We need to make the peace and justice movement mainstream and permanent, and we need senators, like Kassebaum, who will tell the world again: America stands for human rights, peace and justice everywhere--at home and abroad.

Kevin Stoda, a Kansan in Exile

A Concluding Note:

In my third article, I'll continue my discussion about the need for heroes and role models to promote resistance to war and the U.S. military industrial complex, and to related power structures in our world. I'll also continue the story of my personal journey, which includes much focus on the education of youth and the older public aimed at fighting off the dominant image of America, portrayed as mainstream by the major media, as a nation committed to permanent war. What we need now is a counter-insurgency against the dominant American mindset that war is inevitable.

References:

[1] Clemis, Martin G. (2009)   Crafting non kinetic warfare: the academic military nexus in US counterinsurgency doctrine. Small Wars and Insurgencies, 20:1, 160-184.

[2] Ibid.

Read more on the topic in Roberto J. Gonzalez' (2010) MILITARIZING CULTURE:  ESSAYS ON WARFARE STATE, U.S.A.: Left Coast Press.
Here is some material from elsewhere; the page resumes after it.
"singlet", "WF4(SMe)⁻": "triplet"}, "in_ωB97M-V_eV": {"adiabatic ionisation energy": 8.57, "adiabatic electron affinity": 1.92}}, {"species": "F", "name": "fluorine atom", "spins": {"F": "doublet", "F⁺": "triplet", "F⁻": "singlet"}, "in_ωB97M-V_eV": {"adiabatic ionisation energy": 17.43, "adiabatic electron affinity": 3.34}}], "thresholds": [{"bond dissociation energy at 0 K": "WF5(SMe) → WF4(SMe) + F", "eV": {"ωB97M-V": 4.03, "PBE0-D3(BJ)": 4.08, "r²SCAN-D4": 4.49, "B2GP-PLYP-D3(BJ)": 4.21}, "agreement": "They agree on its sign, and span 0.46 eV (11% of ωB97M-V's).", "of_which_eV": {"zero-point": -0.08, "spin–orbit": -0.03}}, {"dissociative ionisation": "e⁻ + WF5(SMe) → WF4(SMe)⁺ + F + 2 e⁻", "eV": {"ωB97M-V": 12.6, "PBE0-D3(BJ)": 12.49, "r²SCAN-D4": 12.66, "B2GP-PLYP-D3(BJ)": 12.55}, "agreement": "They agree on its sign, and span 0.17 eV (1% of ωB97M-V's).", "of_which_eV": {"zero-point": -0.06, "spin–orbit": -0.02}, "dissociation_energy_of_WF5(SMe)⁺_into_these_in_ωB97M-V_eV": 3.23}, {"dissociative ionisation": "e⁻ + WF5(SMe) → WF4(SMe) + F⁺ + 2 e⁻", "eV": {"ωB97M-V": 21.46, "PBE0-D3(BJ)": 21.51, "r²SCAN-D4": 22.01, "B2GP-PLYP-D3(BJ)": 21.58}, "agreement": "They agree on its sign, and span 0.55 eV (3% of ωB97M-V's).", "of_which_eV": {"zero-point": -0.08, "spin–orbit": -0.03}, "dissociation_energy_of_WF5(SMe)⁺_into_these_in_ωB97M-V_eV": 12.1}, {"dissociative attachment": "e⁻ + WF5(SMe) → WF4(SMe)⁻ + F", "eV": {"ωB97M-V": 2.12, "PBE0-D3(BJ)": 2.35, "r²SCAN-D4": 2.97, "B2GP-PLYP-D3(BJ)": 2.47}, "agreement": "They agree on its sign, and span 0.85 eV (40% of ωB97M-V's).", "of_which_eV": {"zero-point": -0.14, "spin–orbit": -0.05}, "dissociation_energy_of_WF5(SMe)⁻_into_these_in_ωB97M-V_eV": 5.39}, {"dissociative attachment": "e⁻ + WF5(SMe) → WF4(SMe) + F⁻", "eV": {"ωB97M-V": 0.7, "PBE0-D3(BJ)": 0.86, "r²SCAN-D4": 1.2, "B2GP-PLYP-D3(BJ)": 0.86}, "agreement": "They agree on its sign, and span 0.50 eV (71% of ωB97M-V's).", "of_which_eV": {"zero-point": -0.08, "spin–orbit": -0.02}, "dissociation_energy_of_WF5(SMe)⁻_into_these_in_ωB97M-V_eV": 3.98}, {"ion pair": "e⁻ + WF5(SMe) → WF4(SMe)⁺ + F⁻ + e⁻", "eV": {"ωB97M-V": 9.27, "PBE0-D3(BJ)": 9.27, "r²SCAN-D4": 9.37, "B2GP-PLYP-D3(BJ)": 9.19}, "agreement": "They agree on its sign, and span 0.18 eV (2% of ωB97M-V's).", "of_which_eV": {"zero-point": -0.06, "spin–orbit": -0.02}}]}, {"parts": [{"species": "WF5", "name": "tungsten pentafluoride", "spins": {"WF5": "doublet", "WF5⁺": "singlet", "WF5⁻": "triplet"}, "in_ωB97M-V_eV": {"adiabatic ionisation energy": 9.18, "adiabatic electron affinity": 2.35}}, {"species": "SMe", "name": "methanethiyl radical", "spins": {"SMe": "doublet", "SMe⁺": "triplet", "SMe⁻": "singlet"}, "in_ωB97M-V_eV": {"adiabatic ionisation energy": 9.2, "adiabatic electron affinity": 1.8}}], "thresholds": [{"bond dissociation energy at 0 K": "WF5(SMe) → WF5 + SMe", "eV": {"ωB97M-V": 2.13, "PBE0-D3(BJ)": 2.34, "r²SCAN-D4": 2.65, "B2GP-PLYP-D3(BJ)": 2.49}, "agreement": "They agree on its sign, and span 0.52 eV (24% of ωB97M-V's).", "of_which_eV": {"zero-point": -0.14, "spin–orbit": -0.12}}, {"dissociative ionisation": "e⁻ + WF5(SMe) → WF5⁺ + SMe + 2 e⁻", "eV": {"ωB97M-V": 11.31, "PBE0-D3(BJ)": 11.34, "r²SCAN-D4": 11.35, "B2GP-PLYP-D3(BJ)": 11.48}, "agreement": "They agree on its sign, and span 0.17 eV (2% of ωB97M-V's).", "of_which_eV": {"zero-point": -0.08, "spin–orbit": -0.05}, "dissociation_energy_of_WF5(SMe)⁺_into_these_in_ωB97M-V_eV": 1.94}, {"dissociative ionisation": "e⁻ + WF5(SMe) → WF5 + SMe⁺ + 2 e⁻", "eV": {"ωB97M-V": 11.32, "PBE0-D3(BJ)": 11.45, "r²SCAN-D4": 11.73, "B2GP-PLYP-D3(BJ)": 11.62}, "agreement": "They agree on its sign, and span 0.41 eV (4% of ωB97M-V's).", "of_which_eV": {"zero-point": -0.15, "spin–orbit": -0.11}, "dissociation_energy_of_WF5(SMe)⁺_into_these_in_ωB97M-V_eV": 1.96}, {"dissociative attachment": "e⁻ + WF5(SMe) → WF5⁻ + SMe", "eV": {"ωB97M-V": -0.22, "PBE0-D3(BJ)": 0.09, "r²SCAN-D4": 0.52, "B2GP-PLYP-D3(BJ)": 0.22}, "agreement": "They disagree on its sign, and span 0.74 eV (336% of ωB97M-V's).", "of_which_eV": {"zero-point": -0.17, "spin–orbit": -0.07}, "dissociation_energy_of_WF5(SMe)⁻_into_these_in_ωB97M-V_eV": 3.06}, {"dissociative attachment": "e⁻ + WF5(SMe) → WF5 + SMe⁻", "eV": {"ωB97M-V": 0.33, "PBE0-D3(BJ)": 0.65, "r²SCAN-D4": 0.95, "B2GP-PLYP-D3(BJ)": 0.76}, "agreement": "They agree on its sign, and span 0.62 eV (188% of ωB97M-V's).", "of_which_eV": {"zero-point": -0.13, "spin–orbit": -0.11}, "dissociation_energy_of_WF5(SMe)⁻_into_these_in_ωB97M-V_eV": 3.61}, {"ion pair": "e⁻ + WF5(SMe) → WF5⁻ + SMe⁺ + e⁻", "eV": {"ωB97M-V": 8.98, "PBE0-D3(BJ)": 9.21, "r²SCAN-D4": 9.6, "B2GP-PLYP-D3(BJ)": 9.35}, "agreement": "They agree on its sign, and span 0.62 eV (7% of ωB97M-V's).", "of_which_eV": {"zero-point": -0.18, "spin–orbit": -0.05}}]}], "notes": ["In ωB97M-V the lowest dissociative ionisation here is e⁻ + WF5(SMe) → WF5⁺ + SMe + 2 e⁻, at 11.31 eV. It's the lowest in the other methods too.", "In ωB97M-V the lowest dissociative attachment here is e⁻ + WF5(SMe) → WF5⁻ + SMe, at -0.22 eV. It's the lowest in the other methods too."]}, "structures": [{"species": "WF5(SMe)", "spin": "singlet", "in_ωB97X-D3(BJ)": {"parts": [{"part": "W", "count": 1, "Hirshfeld_charge_e": 0.86}, {"part": "F", "count": 2, "distances_Å": {"W–F": 1.85}, "Hirshfeld_charge_e": -0.19}, {"part": "F", "count": 1, "distances_Å": {"W–F": 1.832}, "Hirshfeld_charge_e": -0.15}, {"part": "F", "count": 1, "distances_Å": {"W–F": 1.869}, "Hirshfeld_charge_e": -0.2}, {"part": "F", "count": 1, "distances_Å": {"W–F": 1.844}, "Hirshfeld_charge_e": -0.15}, {"part": "SMe", "count": 1, "distances_Å": {"W–S": 2.316}, "Hirshfeld_charge_e": 0.02}], "angles_degrees": {"F–W–F": [84, 89, 90, 92, 100, 168, 170], "F–W–S": [84, 86, 96, 175]}, "zero_point_energy_eV": 1.413, "atoms_Å": "W 0.000 0.000 0.000; F 1.070 1.394 -0.581; F -0.010 0.733 1.679; F -0.728 -1.549 0.702; F 1.607 -0.953 0.061; F -0.266 -0.589 -1.727; C -2.637 0.813 -1.920; S -2.009 1.123 -0.254; H -1.924 1.171 -2.659; H -2.812 -0.252 -2.059; H -3.575 1.359 -2.013"}}, {"species": "WF5(SMe)⁺", "spin": "doublet", "⟨S²⟩_in_ωB97M-V": 0.75, "starts_relaxed": {"by the learned potential": 20, "by DFT": 2}, "in_ωB97X-D3(BJ)": {"parts": [{"part": "W", "count": 1, "Hirshfeld_charge_e": 1.03, "Hirshfeld_spin": 0.02}, {"part": "F", "count": 4, "distances_Å": {"W–F": 1.82}, "Hirshfeld_charge_e": -0.11, "Hirshfeld_spin": 0.01}, {"part": "F", "count": 1, "distances_Å": {"W–F": 1.8}, "Hirshfeld_charge_e": -0.07, "Hirshfeld_spin": -0.01}, {"part": "SMe", "count": 1, "distances_Å": {"W–S": 2.581}, "Hirshfeld_charge_e": 0.48, "Hirshfeld_spin": 0.96}], "angles_degrees": {"F–W–F": [89, 97, 98, 165], "F–W–S": [82, 83, 180]}, "zero_point_energy_eV": 1.389, "atoms_Å": "W 0.000 0.000 0.000; F 0.432 1.339 -1.154; F -0.197 1.231 1.315; F -0.874 -1.206 1.032; F 1.684 -0.511 0.380; F -0.241 -1.097 -1.432; C -2.448 0.855 -2.323; S -2.410 0.742 -0.551; H -1.633 1.499 -2.665; H -2.289 -0.150 -2.731; H -3.417 1.244 -2.628"}}, {"species": "WF5(SMe)⁻", "spin": "doublet", "⟨S²⟩_in_ωB97M-V": 0.75, "starts_relaxed": {"by the learned potential": 20, "by DFT": 3}, "in_ωB97X-D3(BJ)": {"parts": [{"part": "W", "count": 1, "Hirshfeld_charge_e": 0.62, "Hirshfeld_spin": 0.77}, {"part": "F", "count": 4, "distances_Å": {"W–F": 1.902}, "Hirshfeld_charge_e": -0.26, "Hirshfeld_spin": 0.03}, {"part": "F", "count": 1, "distances_Å": {"W–F": 1.941}, "Hirshfeld_charge_e": -0.31, "Hirshfeld_spin": 0.05}, {"part": "SMe", "count": 1, "distances_Å": {"W–S": 2.36}, "Hirshfeld_charge_e": -0.27, "Hirshfeld_spin": 0.04}], "angles_degrees": {"F–W–F": [88, 89, 91, 93, 177], "F–W–S": [91, 92, 93, 179]}, "zero_point_energy_eV": 1.359, "atoms_Å": "W 0.000 0.000 0.000; F 0.647 1.631 -0.734; F -0.536 -1.658 0.743; F 1.800 -0.713 -0.144; F -0.314 -0.596 -1.771; F 0.422 0.575 1.763; C -1.835 2.537 0.910; S -2.170 0.907 0.190; H -1.339 2.422 1.875; H -2.780 3.067 1.044; H -1.185 3.109 0.246"}}], "notes_on_the_results": {"doubts": ["ωB97M-V lies 0.31 eV outside the other functionals' range for e⁻ + WF5(SMe) → WF5 + SMe⁻ (and over 0.3 eV for 1 more threshold), so the main value is unsure. In smaller compounds of transition metals where it did so, CCSD(T) usually lay towards the others.", "The singlet of WF4(SMe)⁻ lies too close to its triplet to be sure of its spin."]}, "run_times": ["ωB97X-D3(BJ) relaxations of a neutral species, with its vibrations, and its single points in four functionals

[3] By the way, Ellsberg specifically referred to six of those heroes in his insightful debate on Democracy Now last month, entitled: "Was Snowden Justified?" See:

http://www.democracynow.org/2014/2/14/debate_was_snowden_justified_former_nsa

[4] The only US president raised in Kansas was D.D. Eisenhower, who had warned Americans of this very military industrial complex. It left states like Kansas without work when the country was not gung-ho for militarization, as it had been with WWII and in the early part of the Cold War.

[5] Infoplease provides a short history of Selective Service in the USA:

Conscription was established (1863) in the U.S. Civil War, but proved unpopular (see   draft riots). The law authorized release from service to anyone who furnished a substitute and, at first, to those who paid $300. General conscription was reintroduced in World War I with the Selective Service Act of 1917. All men from 21 to 30 years of age (later extended 18 to 45), inclusive, had to register. Exemptions from service were granted to men who had dependent families, indispensable duties at home, or physical disabilities.   Conscientious objector   status was granted to members of pacifist religious organizations, but they had to perform alternative service. Other war objectors were imprisoned, where several died. By the end of World War I about 2,800,000 men had been inducted.

The United States first adopted peacetime conscription with the Selective Training and Service Act of 1940. The act provided that not more than 900,000 men were to be in training at any one time, and it limited service to 12 months--later (1941) extended to 18 months. After the United States entered World War II, a new selective service act made men between 18 and 45 liable for military service and required all men between 18 and 65 to register. The terminal point of service was extended to six months after the war. From 1940 until 1947--when the wartime selective service act expired after extensions by Congress--over 10,000,000 men were inducted. A new selective service act was passed in 1948 that required all men between 18 and 26 to register and that made men from 19 to 26 liable for induction for 21 months' service, which would be followed by 5 years of reserve duty.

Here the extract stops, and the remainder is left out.